Massive Coral Reef System Just Discovered At Mouth Of Amazon River

Recently, a paper was published in the journal Science Advances by a team of scientists from Brazil and United States, describes the discovery of a coral reef system that is 600 miles long (Larger than the state of Delaware!).


A map of the Amazon shelf showing the newly discovered reef structures in yellow.  Courtesy of Carlos Rezende (UENF) and Fabiano Thompson (UFRJ)

Patricia Yager of the University of Georgia and her research team received funding to go to the mouth of the Amazon to study how the nutrient-rich plume of the world’s largest river affects the ocean in 2012.
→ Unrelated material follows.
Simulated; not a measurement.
{"formula": "AgCd2InSe4", "space_group": "I-42m", "property": "point defect", "of": {"defect": "Se vacancy"}, "method": {"name": "DD-RSH-CAM supercell at one k-point, with the atoms held where r²SCAN+rVV10 left them after a search in PBEsol, and corrected for its size", "program": "VASP 6.6.1, with our DFT code for the band gap and the permittivities, and pydefect 0.10.1 for the correction", "known_error": "Seven anion vacancies' levels were 0.2 eV from measured ones on average."}, "notes": ["Charges from +2 to 0 were calculated, in a supercell of 48 atoms whose images lie 11.4 Å apart. There, at one mean-value k-point, away from Γ, VASP relaxed seven defect structures with PBEsol, and then, with r²SCAN+rVV10, the best at each charge that the defect held. A relaxation stops, often at its first step in the second functional, once it is predicted to gain under 4 meV more in the first or 8 meV in the second, and that gain is counted. One that runs out of steps may have up to 50 meV left. The size correction (after Kumagai and Oba) uses a static permittivity of 10.4 to 10.6 by axis.", "VASP then ran DD-RSH-CAM on four of the defect's structures and on the perfect cell, with the atoms held. Those are the states that were stable in r²SCAN or might become so, and the hybrid hasn't tested any other charge. The valence-band top is the perfect cell's highest level, moved by r²SCAN's step from its k-point to the true top, and the gap of 1.6 eV is DD-RSH-CAM's by our DFT code. DD-RSH-CAM's share of exact exchange falls from 100% at short range to 14% at long range, which is the inverse of the crystal's electronic permittivity, and is half way between at 0.4 Å.", "The remaining notes are on the crystal's structure and ground state.", "r²SCAN+rVV10 puts Cu's and Ag's filled d levels too high, so such a compound's gap is typically 0.6 to 1.1 eV too narrow, and can close."], "caution": "Some of these results are doubtful; see the notes after them.", "values": {"host_band_gap_eV": 1.64, "stable_charges": [2, 0], "further_charges_may_be_stable": true, "transition_levels": [{"charges": "+2/0", "above_valence_band_eV": 0.95, "below_conduction_band_eV": 0.69}]}, "structure": {"cell": {"a": 6.115, "c": 11.978}, "sites": [["Ag", "2a", 0, 0, 0], ["Cd", "4d", 0, 0.5, 0.25], ["In", "2b", 0, 0, 0.5], ["Se", "8i", 0.2468, 0.2468, 0.3769]], "relaxed_in": "r²SCAN+rVV10", "starting_structure": "a calculated one from the Alexandria database"}, "ground_state": {"method": "r²SCAN+rVV10", "program": "our DFT code", "energy_above_hull_meV_per_atom": 1, "magnetic_order": "none"}, "notes_on_the_results": {"notes": ["As the Fermi level rises through the gap, the defect's charge goes from +2 to 0. (+2/0) lies 0.95 eV above the valence-band top and 0.69 eV below the conduction-band bottom. It takes more than one electron at once (negative U), and there the charge +1 lies 0.30 eV higher. No negative state was found to be stable in the gap.", "Counting from the valence-band top, the study from r²SCAN+rVV10's energies, in HSE06's gap of 1.2 eV, has (+2/0) at 0.48 eV. That puts (+2/0) 0.72 eV below HSE06's conduction-band bottom.", "At a charge of +2, its nearest In (at first 2.59 Å away) moves about 0.7 Å outwards, its nearest Ag (at first 2.64 Å away) moves about 0.65 Å outwards, and its 2 nearest Cd (at first 2.64 Å away) move about 0.7 Å outwards. At a charge of 0, its nearest In (at first 2.59 Å away) moves about 0.6 Å inwards, its nearest Ag (at first 2.64 Å away) moves about 0.55 Å outwards, and its 2 nearest Cd (at first 2.64 Å away) move by up to 0.6 Å outwards and 0.7 Å inwards.", "No run was made at a negative charge, since the search stops where PBEsol shows no level of the defect's own for more electrons, so such a state isn't ruled out."]}, "run_times": {"this_property": ["Our DFT code, r²SCAN DFPT permittivity and Born charges with their ground state (8 atoms, 200 k-points, further k-points of its own for the field's response): 26 s on 16 vCPUs (AMD EPYC).", "Our DFT code, RPA@r²SCAN dielectric matrix at one q-point with its ground state (8 atoms, 4 k-points, 934 empty bands, 150 eV screening cutoff): 12 s on 16 vCPUs (AMD EPYC).", "Our DFT code, DD-RSH-CAM single point (8 atoms, 75 k-points): 25 s on 16 vCPUs (AMD EPYC).", "Our DFT code, r²SCAN single point, 2 runs (8 atoms): 6 s (75 k-points) and 12 s (200 k-points) on 4 vCPUs (Intel Xeon 6975P-C).", "Our DFT code, r²SCAN single point with band energies, 3 runs (8 atoms): from 8 s (75 k-points, bands at 4 k-points) to 14 s (5×5×5 k-mesh, bands at 70 k-points) on 4 vCPUs, summing to 31 s.", "Our DFT code, HSE06 single point (8 atoms, 75 k-points): 36 s on 16 vCPUs (AMD EPYC).", "Our DFT code, r²SCAN DFPT Γ-point phonons, permittivity and Born charges with their ground state (8 atoms, 200 k-points, further k-points of its own for the field's response): 4.3 min on 4 vCPUs (Intel Xeon 6975P-C).", "pydefect, finite-size charge corrections, 12 runs: 2 to 3 s each on 4 vCPUs, summing to 28 s.", "Its runs, timed or not, include those on the perfect crystal, and the semilocal search for the defect's structures."]}}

However, Yager also wanted to explore the premise of a scientific article from the 1970s that mentioned a scientist capturing reef fish along the continental shelf, which suggested a coral reef may be somewhere in the area.

The search proved fruitful. “We brought up the most amazing and colorful animals I had ever seen on an expedition,” Yager said.


Scientists shown with specimens they collected from the newly discovered reef during trawling and dredging. F. Moraes/Courtesy of Carlos Rezende (UENF) and Fabiano Thompson (UFRJ)

As it turns out, a lot of the reason this amazing reef system was never discovered has to do with what’s in oceanography textbooks.

Because coral needs light to grow, conventional wisdom says that a big, muddy tropical river like the Amazon or the Congo in Africa blocks so much light a coral reef would be prohibited from growing.


A plume of muddy Amazonian freshwater floats atop salty ocean water, occluding the coral reef below. LANCE WILLIS

Due to the movement of the Amazon’s plume during the year, the southern end of this reef system gets enough sunlight for corals to grow.

Isn’t it amazing how much we are still learning about our Oceans?

Unfortunately, this coral reef system is already in danger…

“From ocean acidification and ocean warming to plans for offshore oil exploration right on top of these new discoveries, the whole system is at risk from human impacts,” Yager said.